SECRETARY TILLERSON: We did discuss the impact of the CAATSA law that was passed by the Congress last summer that deals with purchases of Russian military equipment. I discussed it last night with President Erdogan; we had further discussions this morning about it. And indeed, it’s in the first group of issues that the foreign minister is referring to. We need to put a group of experts together, and we’ll look at the circumstances around that, as we’ve done with governments all over the world, not just Turkey, because the intent of that legislation was not to harm our friends and allies. But it is directed at Russia for its interference in our elections. So we’ve been advising countries around the world as to what the impact on their relationship and purchases that they might be considering with Russia, and many have reconsidered those and have decided to not proceed with those discussions.

Every case is individual on its own. We want to consult with Turkey and at least ensure they understand what might be at risk in this particular transaction. We don’t have all the details yet, so I can’t give you any kind of a conclusion, but it’ll be given very careful scrutiny, obviously, and we’ll fully comply with the law. And we are – we are now implementing CAATSA and fully applying it around the world.

FOREIGN MINISTER CAVUSOGLU: Thank you very much. First and foremost, I need to underline that I am against the terminology that you use. You used the threat terminology. That is not a correct terminology to be used because it is true for all countries and states. We never use the language of threat and we deny if it is used against us, because this is not correct.

But as Rex has also indicated, this was not something that we talked just yesterday and today. When we met in Vancouver, we talked about this, and from time to time when we have phone conversations, we talk about such issues. This was again brought to the agenda in one of those talks. Of course, there is a law that was enacted by the United States Congress, and they explained this legislation to us. But on the other hand, this is our national security, and it’s important for our national security. I have emergency need of an air defense system. We want to purchase this from our allies, but this does not exist. So even when we are purchasing small-scale arms, the Congress or some other European parliaments, we have – we have and we had difficulty in purchasing these because of these excuses, and I have an emergency need. And the Russian Federation came up with attractive proposals for us. We also talked to other countries, not just with Russia, but we talked about this issue of emergency need with many countries and we had bilateral talks.

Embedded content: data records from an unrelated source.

a-Ge0.18P0.18Se0.18S0.46; ML-r²SCAN with HSE06's shift (remark: a learned potential made the glass; this method failed a lab check); predicted band gap energy by the Tauc method: 2.17 eV
a-As0.19Te0.13Se0.56S0.12; ML-r²SCAN with HSE06's shift (remark: a learned potential made the glass; this method failed a lab check); predicted band gap energy by the Tauc method: 1.27 eV
a-HfLaOxNy (Hf:La = 60:40, O:N = 50:50); ML-r²SCAN with HSE06's shift (remark: a learned potential made the glass; this method failed a lab check); predicted band gap energy by the Tauc method: 3.13 eV
amorphous Al51Ta39Si10 oxide; ML-r²SCAN with HSE06's shift (remark: a learned potential made the glass; this method failed a lab check); predicted band gap energy by the Tauc method: 4.97 eV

Compound, Symmetry, System, Method, Result
ruthenium rhenium oxide (Ru2ReO5), "I4/m, #87", (101) face, an ML model of the study of adsorption in HSE06 (starting from r2SCAN's structures), adsorption energy of H by HSE06 -0.79 eV
lanthanum platinum germanide (LaPtGe), "I41md, #109", (110) face, ML-RPBE, adsorption energy of CH3 by RPBE 0.65 eV
Y3Ru2Ir intermetallic, "P4/mmm, #123", (111) face, ML-RPBE, adsorption energy of H by RPBE -0.98 eV
HgFeSiS4, "Imma, #74", (001) face, ML-r²SCAN, adsorption energy of NH3 by r2SCAN -1.01 eV
hafnium magnesium nitride (Hf2MgN), "Cmcm, #63", (150) face, ML-RPBE, adsorption energy of Cl by RPBE -2.43 eV
In15Fe5Pt10Rh6Au4, Pm, (001) surface, ML-RPBE, adsorption energy of CH3 by RPBE 1.01 eV
Rh2AsP2, P63/mmc, (0001) surface, ML-RPBE, adsorption energy of O by RPBE 0.37 eV
Co2TiIn intermetallic, "R-3m, #166", (0001) face, ML-RPBE, adsorption energy of N by RPBE 0.15 eV
scandium nickel silicide (ScNi4Si), "Cmmm, #65", (201) face, ML-RPBE, adsorption energy of S by RPBE -2.29 eV
calcium scandium oxide (Ca3ScO), "Pm-3m, #221", (111) face, ML-RPBE, adsorption energy of N by RPBE -1.93 eV
TaPt3 intermetallic, "Pm-3m, #221", (211) face, ML-RPBE, adsorption energy of S by RPBE -1.88 eV
CoSn2Sc6 intermetallic, "Pmmm, #47", (010) face, an ML model of the study of adsorption in HSE06 (starting from r2SCAN's structures), adsorption energy of H by HSE06 -1.11 eV
Cr16MoGe4C8Se8, P63/mmc, (0001) surface, an ML model of the study of adsorption in HSE06 (starting from r2SCAN's structures), adsorption energy of O by HSE06 1.51 eV
yttrium lanthanum oxide (YLa3O6), "P-1, #2", (100) face, an ML model of the study of adsorption in HSE06 (starting from r2SCAN's structures), adsorption energy of N by HSE06 2.01 eV
TiVCAs, "P-3m1, #164", (0001) face, "ML-BEEF-vdW, on RPBE's structures", adsorption energy of S by BEEF-vdW -2.06 eV
U3Ir2Ge7, Cmmm, (151) surface, an ML model of the study of adsorption in HSE06 (starting from r2SCAN's structures), adsorption energy of OH by HSE06 -1.39 eV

formula, symmetry, system, functional, remark, result
La3Ni4Sn2, Cmmm, -, ML-DFT-r2SCAN, -, intrinsic resistivity at 300 K 97 uOhm cm
a-Ti0.8Sm0.2O1.9 on Si3Ge, -, -, ML-r2SCAN with hybrid band edges, a learned potential made the glass; this method failed a lab check; 4f levels left out, conduction band lineup (Ti0.8Sm0.2O1.9 measured from Si3Ge) 0.55 eV
PrSr2SbO6, Cm, -, ML-DFT-r2SCAN, -, mh* 3.7 m0
LaAl0.25Ga0.75O3/AgNbO3 heterojunction (substrate: BiAlO3(001)), -, -, an ML model of a dielectric-dependent hybrid with spin–orbit coupling, this method failed a lab check, conduction band lineup (AgNbO3 measured from LaAl0.25Ga0.75O3) -2.65 eV
chalcopyrite CdSiP2, -, "P_Si, at the chemical potential limit most favorable to the defect", ML-r2SCAN with HSE06 band edges, further charges may be stable, midgap formation energy 0.70 eV
GdB6/CdS(0001), -, -, ML-r2SCAN with HSE06 band edges, this method failed a lab check; 4f levels left out, barrier height ΦBn -0.27 eV
amorphous Ge28B28Fe26Sb18 oxide, -, -, ML-r2SCAN+rVV10, a learned potential made the glass, Young's modulus E 56 GPa
Ir(001) on Ti-terminated 211 MAX-type Ti2AlC(0001), -, -, ML-r2SCAN+rVV10, this method failed a lab check, interface separation energy 6.59 J/m2
melt-quenched amorphous B/Zr-doped Al2O3 (8 cation % B and 7 cation % Zr), -, -, ML-r2SCAN with HSE06's shift, a learned potential made the glass; this method failed a lab check, predicted E_Tauc 5.70 eV
a-Al0.9In0.1O1.5 on 4H-SiC, -, -, ML-r2SCAN with hybrid band edges, a learned potential made the glass; this method failed a lab check, conduction band lineup (Al0.9In0.1O1.5 measured from 4H-SiC) 0.00 eV
sodium strontium scandium antimonide (NaSrSc2Sb2), P-3m1, -, ML-DFT-r2SCAN, -, intrinsic resistivity at 300 K 69 uOhm cm
radium protactinium oxide (RaPa4O10), P3m1, "neutral V_O, O-rich regime", ML-DFT-r2SCAN, -, defect formation energy 6.07 eV
Si2CO6, I41/a, (001) facet, ML-r2SCAN+rVV10, -, ionization potential (IP) 8.04 eV
F-43m ZnS(100) deposited on P41212 TeO2(110), -, -, ML-r2SCAN+rVV10, this method failed a lab check, work of separation per unit area 0.87 J/m2
strontium bismuth oxide (SrBi2O4), Pnma, -, ML-DFT-HSE06, -, ε(0) 25.1
"melt-quenched amorphous antimony-selenium-sulfur (24 at.% Sb, 67 at.% Se and 9 at.% S)", -, -, ML-r2SCAN+rVV10, a learned potential made the glass, Young's modulus E 17.2 GPa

Predictions of a model fitted to DFT for known or invented materials

amorphous As30Sb23Ge15Se20Te12 | ML-HSE (remark: a learned potential made the glass) | estimated bandgap energy with band tails omitted: 1.46 eV
amorphous Al-Ta-Ti-Si-O (cation ratio Al:Ta:Ti:Si = 50:28:13:9) | ML-r²SCAN (remark: a learned potential made the glass) | estimated band gap (tail states included): 3.32 eV
amorphous Si28.1Al5.8Y2.6O52.7N10.8 | ML-r²SCAN (remark: a learned potential made the glass) | estimated band gap (tail states included): 3.90 eV
amorphous Si64Ti36 oxynitride with 18% N | ML-r²SCAN (remark: a learned potential made the glass) | estimated band gap (tail states included): 2.21 eV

| formula | method | Schottky barrier height for electrons [eV] |
|---|---|---|
| Be(0001) in contact with LiF(110) | ML-r2SCAN+rVV10 with HSE06 band edges | 6.07 |
| CuPd(110) in contact with InTaO4(010) | ML-r2SCAN+rVV10 with HSE06 band edges | 2.20 |
| Re(0001) in contact with BaSO4(100) | ML-r2SCAN+rVV10 with HSE06 band edges | 3.21 |
| Be(0001) on ZnF2(110) (rutile structure) | ML-r2SCAN+rVV10 with HSE06 band edges | 1.43 |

Machine-learning estimates for materials that may not exist.

When Ba3Pd4In (Immm) is calculated with ML-r2SCAN meta-GGA, the plasmonic quality factor −ε1/ε2 at 633 nm is 0.06.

Task: estimate the ML-DFT (r2SCAN) result for ScAs on Si(001).
Answer: interfacial energy per unit area (γ_int) 1.27 J m-2

Q: What does ML-HSE06 + SOC give for the junction between InAlAs (75% In) and GaAsSb (50% Sb), coherently strained to (110)-oriented GaSb (remark: this method failed a lab check)?
A: The conduction-band offset (second layer minus the first layer) is 0.07 eV.

Q: What does ML-DFT (r2SCAN) give for the calcium metasilicate(001) surface (space group C2/c) (from the bulk band edges)?
A: The IP is 6.94 eV.

Q: What does ML-hybrid DFT (HSE06) give for K2TaO2F3 (space group Pnma)?
A: The predicted bandgap is 5.68 eV.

Approximate values from a learned model for real and hypothetical materials (not calculations).

Within ML-HSE06 hybrid DFT, the cerium oxide Ce₂O₅ (space group No. 63) is found to have an estimated bandgap energy of 1.76 eV.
1. HgCr₂PaO₆ [P1]: ML-r²SCAN+U shifted to the HSE06 gap Abbe number 11.4
2. WO₂F₂ [Cmcm]: ML-r²SCAN+rVV10 shifted to the HSE06 gap Abbe number 29.2
3. PbSb2O4 [P42/mbc]: ML-r²SCAN shifted to the HSE06 gap Abbe number 15.7
4. Cs₄PoO₄ [P1̄]: ML-r²SCAN+rVV10 shifted to the HSE06 gap Abbe number 17.1
5. β-BaAlF₅: ML-r²SCAN shifted to the HSE06 gap Abbe number 112
6. Ge₂₄H₃₁RbN₄O₁₆ [P1̄]: ML-r²SCAN+rVV10 shifted to the HSE06 gap Abbe number 20.1
7. CH₆BeCl₃P [Pc]: ML-r²SCAN+rVV10 shifted to the HSE06 gap Abbe number 51.4
8. Cs₂BaNb₂O₇ [C2/m]: ML-r²SCAN shifted to the HSE06 gap Abbe number 27.5
9. Ca₂Sb₂WO₁₀ [R3m]: ML-r²SCAN shifted to the HSE06 gap Abbe number 26.8
10. PH₄ZrSnF₇ [Pmna]: ML-r²SCAN shifted to the HSE06 gap Abbe number 31.2
11. Na2UCl5F [Cm]: ML-r²SCAN+U shifted to the HSE06 gap Abbe number 37.8
12. Li2ZnGeO4 [I-4]: ML-r²SCAN shifted to the HSE06 gap Abbe number 46.4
Output of a DFT surrogate for real and hypothetical materials (not simulated directly).

VPt2/ZnSe(001) Schottky junction; ML-r²SCAN; interface energy 1.4 J/m2
Nb3Ga/Cd2SeTe(001) Schottky junction; ML-r²SCAN; interface energy 0.4 J/m2
TiB2/In2AsP(001) Schottky junction; ML-r²SCAN; interface energy 2.0 J/m2
Ru2B3/GaSb(110) Schottky junction; ML-r²SCAN; interface energy 1.0 J/m2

compound  symmetry  case  method  EA [eV]
orthorhombic Ra3TaAs3O  Pnma, #62  (001) surface plane, from the bulk band edges  ML-r2SCAN+rVV10  1.94
trigonal BiB2O4F  P3_2, #145  (0001) surface plane, from the bulk band edges  ML-HSE06  1.37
Approximate values from a learned model for materials that may not exist (not calculations):

ML-r2SCAN+rVV10 run on tetragonal Y₂NiAu₃Al₄(112) surface [P-4m2, tetragonal] finished: work function = 4.17 eV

A fitted model's guesses for real and hypothetical materials

We ran ML-r²SCAN shifted to the HSE06 gap on YBiSiSe5 [Pbca] and found that its index of refraction along c at a wavelength of 589 nm is 3.23.

When Ac2 Al1 Cr1 O6 [No. 146] is calculated with ML-r²SCAN+U and HSE06, the square of the maximum thickness-mode electromechanical coupling factor is 4.98 %.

Estimates, from a fitted model

Columns: ML-estimated temperature of fusion [K]; ML-estimated compression modulus [GPa]
CaZn3F8 is 1192, 82
Pd1.8Zn0.2O is 1319, 173
cubic Br$_{6}$SeTl$_{2}$ [Fm-3m] is 701, 19.5
Na2ZnO2 is 1231, 62
Mo$_{2}$Sr is 1563, 100
Li3SbSe3 is 888, 24.9
Na2Sr is 513, 8.9
TcZn22 is 866, 88
Ho2NiSi3 is 1812, 105
CeTc$_{2}$ is 1590, 143
Br$_{3}$Cl$_{3}$Li$_{3}$Sb is 561, 16.0
cubic Cl$_{6}$K$_{3}$Yb [Fm-3m] is 1010, 18.6
Lu$_{3}$Si$_{4}$V$_{3}$ is 2049, 122
TlCl$_{3}$ (thallium(III) chloride) is 437, 12.9
HfO$_{3}$Rb$_{2}$ is 1561, 57
Nb$_{3.28}$Ge$_{0.72}$ is 2136, 180
Cl$_{6}$In$_{2}$ is 681, 13.4
As$_{2}$Cu$_{2}$Se$_{6}$Sn is 757, 34.3
KSbTe$_{2}$ is 913, 24.1
Br$_{9}$Cr$_{2}$K$_{3}$ is 875, 15.1
Cs$_{2}$H$_{6}$Hf is 935, 18.7
CsTe$_{2}$ is 876, 14.2
CoI4Li2 is 651, 14.0
Ba1.802Sr0.01H2.618Br is 1099, 29.0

Estimates from a network trained on simulations for possibly hypothetical materials.

Formula, Symmetry, System, Functional, Remark, Result
amorphous Si70V23Mg7 oxide, -, -, ML-r²SCAN, a learned potential made the glass, predicted Eg (with band tails) 2.99 eV
CoGaAlS4, P4122, S vacancy, ML-r²SCAN+rVV10 with HSE06 band edges, further charges may be stable, (0/+1) charge transition level above the VBM 1.25 eV
Sm7YCo8Ge7Pd, Pnma, -, ML-r²SCAN, -, direction-averaged coefficient of linear thermal expansion (CLTE) at 300 K 12.0 ×10⁻⁶ K⁻¹
Mg2Ge3O8, R-3m, temperature: 300, ML-r²SCAN, -, "isotopically pure average lattice thermal conductivity at 300 K (r2SCAN, BTE) 18.7 W/(m K)"
SrIn2Ni2SnRh2, P4/nmm, -, ML-r²SCAN, -, plasma energy 3.96 eV
Ba3YAs3, P21/c, -, ML-r²SCAN+rVV10, -, electron effective mass 1.54 m_0
In2AsP(001) covered by YTe, -, -, ML-r²SCAN, -, interfacial energy -0.39 J/m^2
Ni(001) on MgAl2O4(001) (spinel structure), -, -, ML-r²SCAN+rVV10 with HSE06 band edges, -, n-type Schottky barrier height 3.18 eV
IrAuO3, P6322, (0001) surface plane, ML-r²SCAN, -, WF 5.85 eV
amorphous Ga17Ge20Te42S21 (at.%), -, -, ML-r²SCAN+D3, a learned potential made the glass, formation energy per atom -0.22 eV per atom
amorphous H57N43 (density 2.213 g/cm³), -, -, ML-r²SCAN+rVV10, a learned potential made the glass, elastic modulus 147 GPa
Y6FeGe2Se14, P3, T = 300 K, ML-r²SCAN, -, κL (isotopically pure) 0.75 W/(m K)
Ba5Pd2Ga, I4/mcm, (110) surface plane, an ML model of the study of adsorption in HSE06 (starting from r²SCAN's structures), -, adsorption energy E_ads of H at the HSE06 level -0.61 eV
amorphous In6Ge19Te75 (at.%), -, -, ML-r²SCAN+rVV10, a learned potential made the glass, density ρ 5.52 g/cm3
Be7Al16GeSe14S, Cmm2, -, ML-r²SCAN and r²SCAN+rVV10, -, high-frequency dielectric constant ε∞ 6.50
Sr3NbGeAuSe3O14, P-1, -, ML-r²SCAN, -, electron effective mass 3.3 m_0
Fm-3m Pb(100) on an I-4m2 KGa3(112) substrate, -, -, ML-r²SCAN+rVV10, this method failed a lab check, work of interfacial separation 0.91 J/m^2
V5Fe10Ga4Si, I4/m, (101) surface plane, ML-r²SCAN, -, WF 4.14 eV
Ag2HgSnTeS3, Cm, interstitial H, "an ML model of the study of a defect (r²SCAN+rVV10, against HSE06's band edges)", further charges may be stable, "energy of formation of the defect with the Fermi energy at the gap centre, in the growth limit that favours it 0.86 eV"
CrMn4Co10Ge5, R-3m, -, ML-r²SCAN, without LO-TO splitting, highest-frequency Γ mode without LO–TO splitting 299 cm-1
Pm-3m YAg(111) on a Pnma GeSe(100) substrate, -, -, ML-r²SCAN+rVV10, this method failed a lab check, work of interfacial separation 2.31 J/m^2
Ga2AsP(110) covered by TiSi2, -, -, ML-r²SCAN, -, interfacial energy 1.16 J/m^2
La3Ag2PtSn3, P-62m, -, ML-r²SCAN, -, plasma energy 1.92 eV
Cu2HgGeS4, Pmn21, "(120) surface plane, from the bulk band edges", ML-HSE, -, VBM depth below vacuum 5.68 eV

monolayer PbI2 on Fe(110) / ML-r²SCAN+rVV10 with HSE06 band edges (remark: this method failed a lab check) / barrier height ΦBn 0.66 eV
1L-antimonene on a W(110) electrode / ML-r²SCAN+rVV10 with HSE06 band edges (remark: this method failed a lab check) / barrier height ΦBn 0.88 eV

ML estimates:

At the ML-G0W0 with spin-orbit coupling level, Y₃SbO₆F₂ [Cmmm] shows a predicted band gap E_g of 5.69 eV.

Also, in the mid-term, we talked about joint production and technology transfer. We focused on this because this is important for Turkey. And lastly, during the Paris visit of our president – with Eurosam – this is a French-Italian partnership – there was a pre-agreement signed, a memorandum of understanding signed with these groups. So we do not have any problems with our allies. Why should we not meet this requirement with NATO? But, of course, when it is not met within this platform, we need to look for alternative resources. Otherwise, some batteries – some Patriot were withdrawn from our frontier. Some European allies withdrew them. We have (inaudible) of the Italians and Patriots of Spain, and we do not have any other air defense. And we need to meet this requirement as soon as possible. And when we talked to Russia, this was actually an agreement that we reached before the legislation in Congress was enacted. And the remaining part was about the details of loans, et cetera.

Of course, we talked about all of these, and we will take into consideration this – within this working group the commission, but all of us need to understand each other and respect each other. Thank you very much.